PROBLEM DESCRIPTION
Your answer should be exactly the lines from the one that contains "O -4.21 -4.663 -3.082" through the final line of the entries below, and nothing else.

DATA FOR PROCESSING
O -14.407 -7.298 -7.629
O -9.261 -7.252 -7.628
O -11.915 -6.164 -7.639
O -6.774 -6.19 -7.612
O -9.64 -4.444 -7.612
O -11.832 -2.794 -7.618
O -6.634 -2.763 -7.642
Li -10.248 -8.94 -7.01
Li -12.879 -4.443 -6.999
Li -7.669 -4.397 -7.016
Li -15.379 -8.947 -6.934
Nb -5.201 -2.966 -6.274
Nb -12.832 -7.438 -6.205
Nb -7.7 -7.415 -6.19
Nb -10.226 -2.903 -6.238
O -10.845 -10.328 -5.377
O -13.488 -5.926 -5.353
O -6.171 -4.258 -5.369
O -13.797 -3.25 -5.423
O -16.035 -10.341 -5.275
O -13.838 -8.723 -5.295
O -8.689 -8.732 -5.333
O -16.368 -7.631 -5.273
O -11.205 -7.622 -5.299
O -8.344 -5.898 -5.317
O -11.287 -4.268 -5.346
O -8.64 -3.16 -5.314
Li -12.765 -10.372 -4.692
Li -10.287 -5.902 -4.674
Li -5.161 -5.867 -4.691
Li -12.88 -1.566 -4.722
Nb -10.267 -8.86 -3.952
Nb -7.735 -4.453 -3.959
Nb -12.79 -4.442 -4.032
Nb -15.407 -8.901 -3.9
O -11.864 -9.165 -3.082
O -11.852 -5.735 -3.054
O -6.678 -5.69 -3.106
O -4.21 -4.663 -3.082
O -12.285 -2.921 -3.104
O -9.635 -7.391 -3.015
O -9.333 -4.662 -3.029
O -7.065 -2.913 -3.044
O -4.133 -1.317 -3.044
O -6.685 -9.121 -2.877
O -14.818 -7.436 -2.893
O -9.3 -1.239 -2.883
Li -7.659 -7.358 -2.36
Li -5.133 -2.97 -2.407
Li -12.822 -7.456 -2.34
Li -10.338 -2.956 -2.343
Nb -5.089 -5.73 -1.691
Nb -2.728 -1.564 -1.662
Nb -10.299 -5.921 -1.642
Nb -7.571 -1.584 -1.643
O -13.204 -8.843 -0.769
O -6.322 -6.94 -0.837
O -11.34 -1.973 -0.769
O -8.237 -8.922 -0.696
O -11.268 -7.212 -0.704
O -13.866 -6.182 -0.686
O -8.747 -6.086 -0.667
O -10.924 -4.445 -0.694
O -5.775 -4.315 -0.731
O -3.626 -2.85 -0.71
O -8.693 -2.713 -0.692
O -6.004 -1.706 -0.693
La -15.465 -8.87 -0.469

EXERCISE RESULT
O -4.21 -4.663 -3.082
O -12.285 -2.921 -3.104
O -9.635 -7.391 -3.015
O -9.333 -4.662 -3.029
O -7.065 -2.913 -3.044
O -4.133 -1.317 -3.044
O -6.685 -9.121 -2.877
O -14.818 -7.436 -2.893
O -9.3 -1.239 -2.883
Li -7.659 -7.358 -2.36
Li -5.133 -2.97 -2.407
Li -12.822 -7.456 -2.34
Li -10.338 -2.956 -2.343
Nb -5.089 -5.73 -1.691
Nb -2.728 -1.564 -1.662
Nb -10.299 -5.921 -1.642
Nb -7.571 -1.584 -1.643
O -13.204 -8.843 -0.769
O -6.322 -6.94 -0.837
O -11.34 -1.973 -0.769
O -8.237 -8.922 -0.696
O -11.268 -7.212 -0.704
O -13.866 -6.182 -0.686
O -8.747 -6.086 -0.667
O -10.924 -4.445 -0.694
O -5.775 -4.315 -0.731
O -3.626 -2.85 -0.71
O -8.693 -2.713 -0.692
O -6.004 -1.706 -0.693
La -15.465 -8.87 -0.469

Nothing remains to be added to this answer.